> [Problem description] Each line that contains the word "trigonal" is to be copied from the records below.

> [Extracted data]
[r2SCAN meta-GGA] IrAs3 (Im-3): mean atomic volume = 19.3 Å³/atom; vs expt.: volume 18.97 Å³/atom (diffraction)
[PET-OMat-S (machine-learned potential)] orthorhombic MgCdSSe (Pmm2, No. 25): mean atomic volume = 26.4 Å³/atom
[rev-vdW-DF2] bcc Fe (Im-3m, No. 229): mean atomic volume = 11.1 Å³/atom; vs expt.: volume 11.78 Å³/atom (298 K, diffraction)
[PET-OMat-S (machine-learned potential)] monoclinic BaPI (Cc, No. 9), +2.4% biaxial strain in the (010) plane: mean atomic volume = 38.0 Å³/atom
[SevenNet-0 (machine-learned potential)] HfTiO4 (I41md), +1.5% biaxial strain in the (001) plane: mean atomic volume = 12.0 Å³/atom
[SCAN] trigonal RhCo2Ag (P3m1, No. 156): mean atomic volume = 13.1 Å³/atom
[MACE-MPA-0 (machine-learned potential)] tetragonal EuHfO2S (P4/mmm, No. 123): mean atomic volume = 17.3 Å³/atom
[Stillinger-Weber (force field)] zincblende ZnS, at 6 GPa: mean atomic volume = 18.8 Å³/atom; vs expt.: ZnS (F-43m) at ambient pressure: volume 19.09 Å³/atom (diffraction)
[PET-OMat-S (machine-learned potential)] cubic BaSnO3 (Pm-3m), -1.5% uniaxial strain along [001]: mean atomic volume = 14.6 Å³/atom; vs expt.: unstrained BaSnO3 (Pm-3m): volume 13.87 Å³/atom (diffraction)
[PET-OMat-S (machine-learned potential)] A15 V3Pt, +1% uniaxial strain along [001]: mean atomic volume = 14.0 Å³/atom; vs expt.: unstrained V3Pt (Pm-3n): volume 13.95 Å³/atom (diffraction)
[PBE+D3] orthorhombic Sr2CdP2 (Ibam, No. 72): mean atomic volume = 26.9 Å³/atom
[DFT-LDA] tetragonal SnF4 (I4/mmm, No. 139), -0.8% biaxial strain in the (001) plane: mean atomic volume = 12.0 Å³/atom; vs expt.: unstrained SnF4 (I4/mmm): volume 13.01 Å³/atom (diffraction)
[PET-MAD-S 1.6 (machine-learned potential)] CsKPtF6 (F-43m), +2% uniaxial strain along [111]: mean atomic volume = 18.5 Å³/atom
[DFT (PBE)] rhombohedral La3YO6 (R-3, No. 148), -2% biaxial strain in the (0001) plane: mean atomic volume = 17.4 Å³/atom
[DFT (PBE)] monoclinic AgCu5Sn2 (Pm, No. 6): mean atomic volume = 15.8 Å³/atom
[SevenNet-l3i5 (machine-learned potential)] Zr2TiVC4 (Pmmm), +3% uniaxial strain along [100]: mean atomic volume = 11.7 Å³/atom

---

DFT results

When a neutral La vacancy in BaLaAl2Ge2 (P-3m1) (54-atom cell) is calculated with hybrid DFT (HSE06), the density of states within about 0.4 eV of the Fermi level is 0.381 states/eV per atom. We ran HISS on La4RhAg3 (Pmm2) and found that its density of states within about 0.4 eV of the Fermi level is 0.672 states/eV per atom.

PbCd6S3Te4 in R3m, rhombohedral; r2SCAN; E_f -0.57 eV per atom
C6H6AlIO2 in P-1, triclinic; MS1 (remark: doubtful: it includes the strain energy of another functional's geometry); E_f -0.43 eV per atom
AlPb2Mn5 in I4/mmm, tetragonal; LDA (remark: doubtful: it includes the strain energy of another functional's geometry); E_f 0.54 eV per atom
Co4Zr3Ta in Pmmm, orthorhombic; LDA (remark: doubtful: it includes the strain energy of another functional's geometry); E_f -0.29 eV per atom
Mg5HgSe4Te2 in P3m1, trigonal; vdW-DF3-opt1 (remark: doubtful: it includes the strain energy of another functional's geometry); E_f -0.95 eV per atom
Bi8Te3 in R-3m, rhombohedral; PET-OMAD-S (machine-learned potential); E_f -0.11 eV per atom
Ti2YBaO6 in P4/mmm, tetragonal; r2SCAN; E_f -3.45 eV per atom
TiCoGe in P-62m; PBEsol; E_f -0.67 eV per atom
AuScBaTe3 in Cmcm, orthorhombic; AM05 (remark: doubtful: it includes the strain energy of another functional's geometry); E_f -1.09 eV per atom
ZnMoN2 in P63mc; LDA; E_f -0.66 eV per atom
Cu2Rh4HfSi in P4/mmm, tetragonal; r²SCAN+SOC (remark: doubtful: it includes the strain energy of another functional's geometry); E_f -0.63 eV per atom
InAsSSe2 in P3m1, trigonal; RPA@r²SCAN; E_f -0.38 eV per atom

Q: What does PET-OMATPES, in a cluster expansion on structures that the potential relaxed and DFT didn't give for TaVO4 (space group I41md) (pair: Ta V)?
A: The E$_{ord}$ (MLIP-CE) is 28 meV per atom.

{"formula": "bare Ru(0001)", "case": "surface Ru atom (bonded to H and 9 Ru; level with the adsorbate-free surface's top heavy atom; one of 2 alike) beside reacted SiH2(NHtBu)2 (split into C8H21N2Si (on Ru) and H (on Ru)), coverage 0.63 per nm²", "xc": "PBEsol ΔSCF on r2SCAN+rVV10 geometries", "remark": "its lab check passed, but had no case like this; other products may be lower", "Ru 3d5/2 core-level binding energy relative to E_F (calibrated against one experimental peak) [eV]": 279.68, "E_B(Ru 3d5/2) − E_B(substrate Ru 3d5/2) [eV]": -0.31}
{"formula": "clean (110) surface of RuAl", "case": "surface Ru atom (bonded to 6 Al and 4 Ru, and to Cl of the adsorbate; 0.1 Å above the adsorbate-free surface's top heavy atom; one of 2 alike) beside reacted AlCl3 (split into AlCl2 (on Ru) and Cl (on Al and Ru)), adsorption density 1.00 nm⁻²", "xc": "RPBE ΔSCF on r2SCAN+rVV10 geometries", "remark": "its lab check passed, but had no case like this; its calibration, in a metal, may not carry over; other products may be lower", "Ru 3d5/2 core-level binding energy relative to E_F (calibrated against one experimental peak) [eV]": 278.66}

> [Exercise result]
[SCAN] trigonal RhCo2Ag (P3m1, No. 156): mean atomic volume = 13.1 Å³/atom
Mg5HgSe4Te2 in P3m1, trigonal; vdW-DF3-opt1 (remark: doubtful: it includes the strain energy of another functional's geometry); E_f -0.95 eV per atom
InAsSSe2 in P3m1, trigonal; RPA@r²SCAN; E_f -0.38 eV per atom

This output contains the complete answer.